Book Review: The Artists House by Kirsty Bell
The Artist’s House by Kirsty Bell
Publisher: Sternberg
Year: 2013
Softcover
Edition: First
Buy: £29 + shipping
Inside the Homes of Louise Bourgeois, Gabriel Orozco, and 18 Other Contemporary Artists
On the subject of the home as a workplace, art critic Kirsty Bell suggests that for the artist, the freelancer, and the homemaker as well, “there isn’t a true division of when our work day ends and our evening of relaxation begins.” She explains, “that’s because we’re all constantly available and communicating. That’s very new and radical!”
Inspired by this idea, and, supported by a grant from the Warhol Foundation, Kirsty set out on a three year task to explore the relationship of the live/work space and how it affects the lives and works of 20 contemporary artists in the United States, Mexico, the UK, Poland, Germany, France, and the Netherlands.
She chose artists whose work she admired and consciously focused on, no matter how talented, just how visually ordinary most of their homes were, and how these spaces are a birthplace for new ideas as well as nurseries for the subsequent creations.

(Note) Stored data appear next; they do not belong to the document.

Relaxed structures: β-Al0.5In0.25Ga1.25O3/β-Al1.5In0.5O3 on β-Ga2O3(010)

Each layer is strained to the substrate's lattice, and an alloy is one ordered cell. In a superlattice, the layers' middles were held while the interfaces relaxed.

A superlattice of the two layers (Al28Ga17In11O84), relaxed in r2SCAN:
140
Lattice="5.809 0 0 -2.9251 11.8998 0 0 0 21.3748" pbc="T T T"
In -0.07 7.883 0.032
O 2.729 10.088 0.006
O 4.305 0.009 1.528
Al 1.305 1.75 1.522
O 1.46 3.72 1.533
O 4.317 3.902 1.515
Ga 0.019 4.869 1.523
Al 1.547 10.097 1.525
O -1.456 11.81 1.481
Ga 2.896 7.151 1.557
O 1.366 8.176 1.609
O -1.331 8.013 1.679
O 0.085 5.952 3.026
Ga -1.484 10.822 3.04
Ga 4.331 1 3.065
O 0.177 1.799 3.052
O 2.674 1.871 3.063
In 2.957 4.021 3.063
O 2.841 6.134 3.078
Ga -0.049 7.934 3.098
O 0.158 9.914 3.068
O 2.672 10.011 3.065
Al 1.295 1.771 4.582
O 1.455 3.748 4.582
O 4.354 3.93 4.582
Ga 0.035 4.939 4.582
Ga 2.918 7.194 4.582
O -1.253 7.994 4.582
O 1.321 8.135 4.582
Al 1.508 10.041 4.582
O -1.465 11.826 4.582
O 1.372 11.865 4.582
Ga 4.323 0.992 6.109
O 0.168 1.797 6.109
O 2.676 1.886 6.109
In 2.962 4.047 6.109
O 0.102 5.971 6.109
O 2.878 6.172 6.109
Ga -0.058 7.922 6.109
O 0.15 9.896 6.109
O 2.669 9.965 6.109
Ga -1.497 10.806 6.109
Al 1.293 1.769 7.632
O 1.452 3.748 7.634
O 4.357 3.942 7.635
Ga 2.921 7.182 7.636
O -1.246 7.967 7.622
O 1.329 8.135 7.638
Al 1.51 10.061 7.643
O -1.461 11.831 7.635
O 1.368 11.881 7.639
Ga 0.038 4.955 7.666
O 2.84 6.132 9.14
Ga -0.038 7.923 9.121
O 0.159 9.92 9.15
Ga 4.331 0.993 9.175
O 0.178 1.792 9.169
O 2.677 1.878 9.167
In 2.959 4.018 9.161
O 2.666 10.038 9.16
Ga -1.481 10.829 9.179
O 0.095 5.916 9.259
O -1.326 8.018 10.534
O 1.373 8.181 10.604
O 4.308 0.039 10.746
Al 1.301 1.753 10.705
O 1.418 3.742 10.689
O 4.348 3.984 10.69
Al 0.03 4.854 10.698
Ga 2.903 7.15 10.662
Al 1.543 10.111 10.702
O -1.449 11.812 10.739
Al 4.334 1.007 12.229
O 0.143 1.763 12.22
O 2.732 1.87 12.204
In 2.937 4.041 12.21
O 0.096 5.716 12.248
In -0.056 7.858 12.18
O 0.146 10.024 12.222
O 2.731 10.087 12.213
Al -1.468 10.866 12.232
O 2.837 6.204 12.256
O 4.318 0.098 13.746
Al 1.3 1.734 13.743
O 1.417 3.697 13.74
O 4.315 3.936 13.749
O -1.423 7.975 13.733
O 1.46 8.198 13.735
Al 1.569 10.154 13.747
O -1.441 11.792 13.742
Al 0.01 4.776 13.751
Al 2.879 7.139 13.759
Al 4.338 1.009 15.27
O 0.153 1.749 15.27
O 2.728 1.858 15.27
In 2.916 4.031 15.27
O 0.086 5.696 15.27
O 2.798 6.204 15.27
In -0.032 7.869 15.27
O 0.156 10.042 15.27
O 2.731 10.15 15.27
Al -1.454 10.89 15.27
O 4.317 0.108 16.796
Al 1.305 1.728 16.796
O 1.409 3.698 16.796
O 4.307 3.95 16.796
Al 0.005 4.781 16.796
Al 2.879 7.119 16.796
O -1.423 7.95 16.796
O 1.475 8.202 16.796
Al 1.579 10.171 16.796
O -1.433 11.792 16.796
Al 4.34 1.017 18.308
O 0.153 1.758 18.318
O 2.728 1.858 18.325
In 2.918 4.037 18.319
O 0.081 5.703 18.305
O 2.803 6.21 18.322
In -0.04 7.868 18.329
O 0.155 10.034 18.308
O 2.737 10.127 18.312
Al -1.454 10.88 18.317
O 4.32 0.061 19.791
Al 1.313 1.734 19.835
O 1.417 3.71 19.833
O 4.316 3.928 19.838
Al 0.005 4.775 19.816
Al 2.876 7.143 19.833
Al 1.58 10.139 19.836
O -1.448 11.787 19.842
O -1.438 7.998 19.855
O 1.456 8.199 19.856
O 0.093 5.759 21.28
O 2.843 6.206 21.336
Ga 4.33 1.014 21.363
O 0.183 1.798 21.367
O 2.674 1.884 21.368
In 2.926 4.05 21.365
O 0.145 10.033 21.37
Al -1.47 10.871 21.358

Relaxed crystal structures

Ti5In2Al (I4/mmm), relaxed in r2SCAN:
{"group": "I4/mmm", "cell": {"a": 4.106, "c": 17.104}, "sites": [["Ti", "2a", 0, 0, 0], ["Ti", "8g", 0, 0.5, 0.1173], ["In", "4e", 0, 0, 0.2492], ["Al", "2b", 0, 0, 0.5]]}
Relaxed structures: AuAg3

Films of AuAg3 with (0001) faces were cut to different thicknesses. Each has the bulk's composition, and bare surfaces. The in-plane lattice was held at the bulk's, and all atoms relaxed.

The (0001) surface of AuAg3 (P63/mmc), 11.8 Å film, relaxed in PBEsol (VASP):
20
Lattice="5.7278 0 0 -2.8639 4.9604 0 0 0 22.4289" pbc="T T F"
Ag 0 1.65 6.519
Au 2.864 1.653 6.524
Ag -1.435 4.135 6.519
Ag 1.435 4.135 6.519
Ag 1.429 0.825 8.872
Ag 4.299 0.825 8.872
Au 0 3.307 8.874
Ag 2.864 3.311 8.872
Ag 0 1.653 11.214
Au 2.864 1.653 11.214
Ag -1.432 4.134 11.214
Ag 1.432 4.134 11.214
Ag 1.429 0.825 13.557
Ag 4.299 0.825 13.557
Au 0 3.307 13.555
Ag 2.864 3.311 13.557
Ag 0 1.65 15.91
Au 2.864 1.653 15.905
Ag -1.435 4.135 15.91
Ag 1.435 4.135 15.91

Relaxed crystal structures

SiH3F (P21/c), relaxed in revPBE+D3:
{"group": "P2_1/n", "cell": {"a": 4.456, "b": 8.2, "c": 7.198, "beta": 85.24}, "sites": [["Si", "4e", 0.3039, 0.1083, 0.2645], ["F", "4e", 0.451, 0.93, 0.3065], ["H", "4e", 0.5515, 0.2289, 0.2656], ["H", "4e", 0.0611, 0.1386, 0.4135], ["H", "4e", 0.1854, 0.0943, 0.0783]]}

SiH2F2 (P41212), relaxed in r2SCAN+D4:
{"group": "P4_12_12", "cell": {"a": 5.135, "c": 10.378}, "sites": [["Si", "4a", 0.0944, 0.0944, 0], ["F", "8b", 0.3504, 0.1055, 0.0872], ["H", "8b", 0.8676, 0.1092, 0.0855]]}

Si2H6ClF (Pc), relaxed in r2SCAN+D4:
{"group": "Pn", "cell": {"a": 5.312, "b": 8.063, "c": 6.788, "beta": 92.5}, "sites": [["F", "2a", 0.522, 1.0193, 0.299], ["Si", "2a", 0.3483, 0.184, 0.2889], ["H", "2a", 0.5121, 0.3246, 0.3493], ["H", "2a", 0.1441, 0.1567, 0.4261], ["H", "2a", 0.251, 0.2009, 0.083], ["Cl", "2a", 0.9905, 0.5176, 0.2963], ["Si", "2a", 0.2224, 0.725, 0.3054], ["H", "2a", 0.0816, 0.8562, 0.1959], ["H", "2a", 0.264, 0.7714, 0.5144], ["H", "2a", 0.4574, 0.6783, 0.2127]]}

Si2H6ClF (Pc), relaxed in r2SCAN+rVV10:
{"group": "Pn", "cell": {"a": 5.264, "b": 7.997, "c": 6.685, "beta": 92.63}, "sites": [["F", "2a", 0.524, 0.019, 0.299], ["Si", "2a", 0.347, 0.1845, 0.2881], ["H", "2a", 0.5111, 0.3268, 0.3504], ["H", "2a", 0.1404, 0.1555, 0.4265], ["H", "2a", 0.2498, 0.2011, 0.0783], ["Cl", "2a", 0.9873, 0.5169, 0.2966], ["Si", "2a", 0.222, 0.726, 0.3062], ["H", "2a", 0.0792, 0.8585, 0.195], ["H", "2a", 0.2641, 0.7728, 0.5187], ["H", "2a", 0.4588, 0.6783, 0.212]]}

Si2H6ClF (Cm), relaxed in r2SCAN+D4:
{"group": "Cm", "cell": {"a": 5.428, "b": 6.784, "c": 8.056, "beta": 89.14}, "sites": [["F", "2a", 0.271, 0, 0], ["Si", "2a", 0.0937, 0, 0.163], ["H", "2a", 0.8374, 0, 0.1039], ["H", "4b", 0.1505, 0.1801, 0.2574], ["Cl", "2a", 0.7283, 0, 0.4998], ["Si", "2a", 0.9709, 0, 0.697], ["H", "2a", 0.222, 0, 0.6252], ["H", "4b", 0.9181, 0.1801, 0.7938]]}

Si2H6ClF (P21), relaxed in r2SCAN+D4:
{"group": "P2_1", "cell": {"a": 5.435, "b": 7.743, "c": 7.178, "beta": 93.64}, "sites": [["F", "2a", 0.2071, 0, 0.0113], ["Si", "2a", 0.0452, 0.1749, -0.0058], ["H", "2a", 0.2205, 0.316, -0.0374], ["H", "2a", 0.9249, 0.1948, 0.1712], ["H", "2a", 0.8626, 0.1526, 0.8347], ["Cl", "2a", 0.8443, 0.474, 0.4962], ["Si", "2a", 0.5589, 0.2954, 0.4868], ["H", "2a", 0.6759, 0.1252, 0.4676], ["H", "2a", 0.4358, 0.3118, 0.6629], ["H", "2a", 0.3926, 0.3369, 0.3224]]}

Through photographs and site visits she examines and documents how the coexistence of work space and living space affect the artist and the creative process.
When she told her colleagues about the book, she confesses “they all kind of assumed it would be a glossy, coffee-table picture book of trophy homes of successful male artists. But that,” Bell says, “wasn’t what I wanted to do at all.”

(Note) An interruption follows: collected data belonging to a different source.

Relaxed structures: P63/mmc InGaO3(0001) on Fd-3m Si(111)

4 cells of InGaO3(0001) on 3 of Si(111), with [2-1-10] along [1-21]; the film is strained by +0.1% and +0.1% in the plane and +0.0% along its normal. The learned potential PET-MAD placed the film on the substrate, for up to three pairs of terminations. DFT then relaxed up to 6 Å on each side of the interface, with the rest of the substrate held and the rest of the film rigid, and the same atoms of each slab alone.

The strained slab of P63/mmc InGaO3(0001) alone (12 Ga, 12 In and 36 O atoms), relaxed in r2SCAN+rVV10:
60
Lattice="0 6.6516 0 -5.7604 -3.3258 0 0 0 33.6" pbc="T T F"
O -5.718 -1.004 7.221
O -5.718 2.322 7.221
Ga -0.022 0.659 7.914
Ga -0.022 3.985 7.914
O -0.446 0.66 9.681
O -0.446 3.986 9.681
O -3.428 -1.003 9.758
O -3.428 2.323 9.758
In -2.464 0.66 10.716
In -2.464 3.986 10.716
In -5.261 -1.003 10.88
In -5.261 2.323 10.88
O -1.442 2.323 11.804
O -1.442 5.649 11.804
O -4.345 0.66 11.88
O -4.345 3.986 11.881
O -5.29 -1.002 13.797
Ga -4.33 0.661 13.796
O -2.409 0.661 13.797
O -5.29 2.324 13.797
Ga -1.45 2.324 13.796
Ga -4.33 3.987 13.796
O -2.409 3.986 13.797
Ga -1.45 5.649 13.796
O -4.33 0.662 15.751
O -1.449 2.325 15.751
O -4.33 3.988 15.751
O -1.449 5.651 15.751
In -5.289 -1.002 16.802
In -2.409 0.661 16.802
In -5.289 2.324 16.802
In -2.409 3.987 16.802
O -3.368 -1.003 17.852
O -0.488 0.66 17.852
O -3.368 2.323 17.852
O -0.488 3.986 17.852
O -5.288 -1.003 19.808
Ga -3.368 -1.002 19.808
O -2.408 0.66 19.808
Ga -0.488 0.661 19.808
O -5.288 2.323 19.808
Ga -3.368 2.324 19.808
O -2.408 3.986 19.808
Ga -0.488 3.987 19.808
O -3.355 -1.003 21.725
O -3.355 2.323 21.725
O -0.503 0.659 21.802
O -0.503 3.985 21.802
In -2.443 0.66 22.73
In -2.443 3.986 22.73
In -5.239 -1.002 22.886
In -5.239 2.323 22.886
O -4.28 0.661 23.838
O -4.28 3.987 23.838
O -1.498 2.324 23.928
O -1.498 5.649 23.928
Ga -1.892 -1.002 25.706
Ga -1.892 2.324 25.706
O -1.967 0.661 26.405
O -1.967 3.987 26.405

In-depth analyses of these contemporary examples—including Jorge Pardo, Mirosław Bałka, Danh Vo, Gregor Schneider, Frances Stark, Marc Camille Chaimowicz, Dominique Gonzalez-Foerster, Paweł Althamer, Mark Leckey, Monika Sosnowska, Gabriel Orozco, Rirkrit Tiravanija, and Andrea Zittel—are contextualized by key artists of the twentieth century such as Kurt Schwitters, Alice Neel, Edward Krasiński, Carlo Mollino, and Louise Bourgeois.
In seeking a way to best illustrate the work aspect vs the domestic one, Bell divided the 20 homes she visited into five distinctive chapters. Each chapter, dedicated to, a different physical aspect of the dwelling:
Unmade Beds: Dwelling and Dreamspace
The Kitchen Table: The House as Workshop
Doors and Windows: Toward a Total Interior
Outside Walls: The House as Sculpture
Leaving Home: From House to Exhibition
Bell, explains, “I was looking for a way to articulate the working relationship with the domestic structure,” she says. “The chapters bring you from the very intimate heart of the house [“Unmade Beds”] out into the working practice [“Leaving Home”]. You end up seeing it from a distance, on the outside.”
Kirsty Bell studied art history at Cambridge University before pursuing her interest in contemporary art as an exhibitions assistant at Anthony d’Offay Gallery in London. She has developed close working relationships with artists through her work as an artist’s assistant, as an independent curator, and as gallery director of Gavin Brown’s enterprise in New York. Since arriving in Berlin in 2001, her art criticism—published in such magazines as frieze (of which she is a contributing editor), Mousse, Afterall, Art Agenda,and Art Review, as well as in numerous exhibition catalogues—has focused on the young art community in Berlin.